PROMPT:
Set down exactly, from the records below, the line with "W 6.084 3.36 14.736" through the line with "S 6.073 3.357 22.703", and nothing else.

SOURCE DATA:
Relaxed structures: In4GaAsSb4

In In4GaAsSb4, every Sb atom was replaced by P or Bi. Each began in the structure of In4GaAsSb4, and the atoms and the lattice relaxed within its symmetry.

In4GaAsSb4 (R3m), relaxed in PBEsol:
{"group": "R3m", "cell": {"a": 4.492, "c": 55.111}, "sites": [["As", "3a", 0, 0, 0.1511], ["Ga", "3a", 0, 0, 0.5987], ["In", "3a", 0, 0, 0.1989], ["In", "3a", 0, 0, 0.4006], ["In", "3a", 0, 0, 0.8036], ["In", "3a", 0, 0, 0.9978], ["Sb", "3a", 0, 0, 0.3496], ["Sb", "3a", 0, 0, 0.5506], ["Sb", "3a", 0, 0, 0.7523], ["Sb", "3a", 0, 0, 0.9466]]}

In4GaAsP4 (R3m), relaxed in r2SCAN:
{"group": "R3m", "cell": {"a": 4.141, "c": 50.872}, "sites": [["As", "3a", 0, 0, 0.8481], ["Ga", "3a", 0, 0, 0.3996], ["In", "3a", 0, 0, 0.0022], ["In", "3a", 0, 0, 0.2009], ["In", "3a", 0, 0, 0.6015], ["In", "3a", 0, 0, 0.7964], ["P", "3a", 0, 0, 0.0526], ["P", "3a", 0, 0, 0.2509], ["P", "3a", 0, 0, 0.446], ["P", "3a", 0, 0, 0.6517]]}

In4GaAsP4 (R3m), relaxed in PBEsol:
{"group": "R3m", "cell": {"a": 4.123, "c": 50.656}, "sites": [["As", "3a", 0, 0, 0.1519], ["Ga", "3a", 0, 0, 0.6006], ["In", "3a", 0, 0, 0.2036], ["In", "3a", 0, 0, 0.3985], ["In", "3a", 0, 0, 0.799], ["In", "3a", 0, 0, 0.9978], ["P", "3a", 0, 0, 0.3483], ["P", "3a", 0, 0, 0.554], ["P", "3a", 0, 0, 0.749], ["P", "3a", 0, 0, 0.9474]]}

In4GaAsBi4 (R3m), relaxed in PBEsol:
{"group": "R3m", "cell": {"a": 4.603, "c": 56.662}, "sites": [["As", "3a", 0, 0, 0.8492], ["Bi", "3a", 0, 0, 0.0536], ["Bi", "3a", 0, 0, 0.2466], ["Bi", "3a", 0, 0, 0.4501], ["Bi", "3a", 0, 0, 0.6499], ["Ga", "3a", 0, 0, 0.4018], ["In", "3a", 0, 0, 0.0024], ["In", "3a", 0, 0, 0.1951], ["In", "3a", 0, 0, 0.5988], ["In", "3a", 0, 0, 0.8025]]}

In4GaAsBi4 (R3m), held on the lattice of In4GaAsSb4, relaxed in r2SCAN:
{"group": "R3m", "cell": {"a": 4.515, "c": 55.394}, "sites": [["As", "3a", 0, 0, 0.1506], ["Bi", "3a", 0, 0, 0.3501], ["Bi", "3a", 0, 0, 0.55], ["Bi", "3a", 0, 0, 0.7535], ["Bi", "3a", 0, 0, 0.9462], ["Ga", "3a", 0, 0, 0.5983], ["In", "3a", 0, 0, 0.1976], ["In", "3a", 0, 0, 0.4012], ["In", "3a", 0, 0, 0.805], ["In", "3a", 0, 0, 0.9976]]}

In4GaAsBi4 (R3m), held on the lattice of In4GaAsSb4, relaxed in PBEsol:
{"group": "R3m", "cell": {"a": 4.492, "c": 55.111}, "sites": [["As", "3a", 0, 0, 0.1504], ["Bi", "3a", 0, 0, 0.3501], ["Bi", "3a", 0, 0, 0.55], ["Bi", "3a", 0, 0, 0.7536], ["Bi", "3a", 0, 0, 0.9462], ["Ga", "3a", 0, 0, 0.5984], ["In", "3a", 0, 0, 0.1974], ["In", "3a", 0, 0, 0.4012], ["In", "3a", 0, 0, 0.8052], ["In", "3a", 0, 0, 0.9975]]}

==

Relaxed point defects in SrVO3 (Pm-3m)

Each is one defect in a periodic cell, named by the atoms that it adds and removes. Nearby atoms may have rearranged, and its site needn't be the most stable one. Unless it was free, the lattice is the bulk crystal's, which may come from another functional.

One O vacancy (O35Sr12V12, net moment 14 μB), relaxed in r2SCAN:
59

---

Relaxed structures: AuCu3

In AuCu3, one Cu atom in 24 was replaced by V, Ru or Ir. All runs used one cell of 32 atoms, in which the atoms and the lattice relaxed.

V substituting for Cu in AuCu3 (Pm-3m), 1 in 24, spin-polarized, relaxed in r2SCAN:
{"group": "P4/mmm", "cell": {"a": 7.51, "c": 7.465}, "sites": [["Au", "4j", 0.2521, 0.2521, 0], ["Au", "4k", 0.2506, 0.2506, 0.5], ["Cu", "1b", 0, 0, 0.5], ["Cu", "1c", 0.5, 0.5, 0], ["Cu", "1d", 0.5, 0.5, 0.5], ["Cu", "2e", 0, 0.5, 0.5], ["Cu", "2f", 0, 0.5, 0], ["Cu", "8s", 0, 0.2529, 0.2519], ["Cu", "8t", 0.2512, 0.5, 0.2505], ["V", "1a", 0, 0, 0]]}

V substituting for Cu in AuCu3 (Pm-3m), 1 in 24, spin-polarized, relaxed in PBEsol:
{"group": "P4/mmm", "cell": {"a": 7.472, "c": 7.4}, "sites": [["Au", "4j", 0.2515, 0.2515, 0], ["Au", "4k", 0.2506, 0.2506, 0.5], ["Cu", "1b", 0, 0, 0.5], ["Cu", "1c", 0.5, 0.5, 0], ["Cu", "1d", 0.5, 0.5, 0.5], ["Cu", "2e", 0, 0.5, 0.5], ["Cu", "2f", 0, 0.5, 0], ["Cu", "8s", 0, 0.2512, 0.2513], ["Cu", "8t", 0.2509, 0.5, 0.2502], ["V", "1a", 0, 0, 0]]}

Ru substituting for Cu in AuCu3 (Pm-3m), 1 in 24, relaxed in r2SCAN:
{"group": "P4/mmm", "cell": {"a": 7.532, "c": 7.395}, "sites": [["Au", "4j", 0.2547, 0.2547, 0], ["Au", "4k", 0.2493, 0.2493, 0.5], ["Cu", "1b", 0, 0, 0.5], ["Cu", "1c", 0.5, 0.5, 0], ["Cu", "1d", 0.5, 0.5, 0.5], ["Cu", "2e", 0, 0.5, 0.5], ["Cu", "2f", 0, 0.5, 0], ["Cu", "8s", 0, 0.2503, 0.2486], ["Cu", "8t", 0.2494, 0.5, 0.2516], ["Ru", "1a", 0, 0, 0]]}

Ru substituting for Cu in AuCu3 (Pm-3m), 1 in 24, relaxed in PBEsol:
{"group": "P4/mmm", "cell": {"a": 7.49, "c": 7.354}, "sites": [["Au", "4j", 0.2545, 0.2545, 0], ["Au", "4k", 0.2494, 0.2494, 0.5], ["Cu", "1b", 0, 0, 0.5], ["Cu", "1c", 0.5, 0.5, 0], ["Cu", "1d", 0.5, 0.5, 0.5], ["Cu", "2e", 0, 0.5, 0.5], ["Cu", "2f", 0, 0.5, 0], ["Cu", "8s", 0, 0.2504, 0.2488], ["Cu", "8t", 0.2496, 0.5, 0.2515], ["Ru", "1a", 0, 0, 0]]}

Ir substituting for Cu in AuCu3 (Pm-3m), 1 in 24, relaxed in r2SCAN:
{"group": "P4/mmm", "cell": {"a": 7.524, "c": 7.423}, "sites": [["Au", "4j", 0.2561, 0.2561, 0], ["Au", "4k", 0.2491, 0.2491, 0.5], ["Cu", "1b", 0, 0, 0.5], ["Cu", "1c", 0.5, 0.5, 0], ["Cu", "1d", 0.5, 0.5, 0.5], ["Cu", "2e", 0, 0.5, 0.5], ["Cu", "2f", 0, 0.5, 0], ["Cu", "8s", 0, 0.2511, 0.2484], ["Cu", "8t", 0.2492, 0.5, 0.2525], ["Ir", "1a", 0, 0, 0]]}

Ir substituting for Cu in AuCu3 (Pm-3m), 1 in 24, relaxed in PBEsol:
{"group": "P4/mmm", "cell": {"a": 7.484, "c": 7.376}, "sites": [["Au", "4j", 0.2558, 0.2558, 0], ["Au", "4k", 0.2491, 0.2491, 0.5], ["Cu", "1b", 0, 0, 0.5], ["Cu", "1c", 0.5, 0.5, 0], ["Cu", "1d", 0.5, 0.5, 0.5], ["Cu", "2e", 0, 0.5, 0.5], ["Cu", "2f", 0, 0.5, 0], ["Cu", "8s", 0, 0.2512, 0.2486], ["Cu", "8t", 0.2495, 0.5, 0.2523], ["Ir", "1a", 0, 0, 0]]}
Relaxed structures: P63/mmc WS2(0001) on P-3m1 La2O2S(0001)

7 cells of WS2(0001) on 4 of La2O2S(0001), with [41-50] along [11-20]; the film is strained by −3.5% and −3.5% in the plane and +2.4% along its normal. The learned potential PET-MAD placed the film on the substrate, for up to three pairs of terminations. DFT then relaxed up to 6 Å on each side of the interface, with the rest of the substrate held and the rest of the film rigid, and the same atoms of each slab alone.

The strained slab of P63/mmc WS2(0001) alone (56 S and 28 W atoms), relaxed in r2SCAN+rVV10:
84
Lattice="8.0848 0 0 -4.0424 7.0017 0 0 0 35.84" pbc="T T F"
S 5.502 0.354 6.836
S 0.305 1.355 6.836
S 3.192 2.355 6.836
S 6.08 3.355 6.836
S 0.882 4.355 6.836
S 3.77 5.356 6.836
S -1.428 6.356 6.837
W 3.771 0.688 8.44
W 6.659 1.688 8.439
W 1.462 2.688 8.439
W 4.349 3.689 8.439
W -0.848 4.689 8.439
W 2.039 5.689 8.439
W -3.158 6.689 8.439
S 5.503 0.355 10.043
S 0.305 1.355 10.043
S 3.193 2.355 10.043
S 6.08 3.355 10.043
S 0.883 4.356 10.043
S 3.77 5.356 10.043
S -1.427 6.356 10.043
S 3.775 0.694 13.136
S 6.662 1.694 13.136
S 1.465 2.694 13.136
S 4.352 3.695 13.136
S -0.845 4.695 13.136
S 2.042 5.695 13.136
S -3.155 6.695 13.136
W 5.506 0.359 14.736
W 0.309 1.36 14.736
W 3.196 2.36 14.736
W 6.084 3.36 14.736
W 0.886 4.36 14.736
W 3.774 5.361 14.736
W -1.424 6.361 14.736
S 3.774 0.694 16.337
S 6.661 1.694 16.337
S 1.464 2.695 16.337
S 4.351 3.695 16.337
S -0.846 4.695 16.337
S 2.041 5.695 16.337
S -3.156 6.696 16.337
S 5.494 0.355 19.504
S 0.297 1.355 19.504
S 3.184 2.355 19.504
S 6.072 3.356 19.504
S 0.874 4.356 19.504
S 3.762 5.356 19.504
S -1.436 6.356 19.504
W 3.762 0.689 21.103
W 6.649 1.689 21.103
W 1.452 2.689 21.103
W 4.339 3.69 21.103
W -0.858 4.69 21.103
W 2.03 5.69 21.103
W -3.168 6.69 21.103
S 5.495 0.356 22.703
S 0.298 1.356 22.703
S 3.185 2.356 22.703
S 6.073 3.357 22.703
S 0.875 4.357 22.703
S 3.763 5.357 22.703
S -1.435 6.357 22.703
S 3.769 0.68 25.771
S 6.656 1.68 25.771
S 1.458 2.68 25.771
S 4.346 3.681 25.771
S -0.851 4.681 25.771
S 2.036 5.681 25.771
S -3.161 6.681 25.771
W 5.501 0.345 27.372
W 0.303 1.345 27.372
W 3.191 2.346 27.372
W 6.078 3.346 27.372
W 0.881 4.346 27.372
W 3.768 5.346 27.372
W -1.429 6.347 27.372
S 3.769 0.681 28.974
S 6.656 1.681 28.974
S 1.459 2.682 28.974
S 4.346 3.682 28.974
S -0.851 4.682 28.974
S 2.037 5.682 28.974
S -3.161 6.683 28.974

TASK RESULT:
W 6.084 3.36 14.736
W 0.886 4.36 14.736
W 3.774 5.361 14.736
W -1.424 6.361 14.736
S 3.774 0.694 16.337
S 6.661 1.694 16.337
S 1.464 2.695 16.337
S 4.351 3.695 16.337
S -0.846 4.695 16.337
S 2.041 5.695 16.337
S -3.156 6.696 16.337
S 5.494 0.355 19.504
S 0.297 1.355 19.504
S 3.184 2.355 19.504
S 6.072 3.356 19.504
S 0.874 4.356 19.504
S 3.762 5.356 19.504
S -1.436 6.356 19.504
W 3.762 0.689 21.103
W 6.649 1.689 21.103
W 1.452 2.689 21.103
W 4.339 3.69 21.103
W -0.858 4.69 21.103
W 2.03 5.69 21.103
W -3.168 6.69 21.103
S 5.495 0.356 22.703
S 0.298 1.356 22.703
S 3.185 2.356 22.703
S 6.073 3.357 22.703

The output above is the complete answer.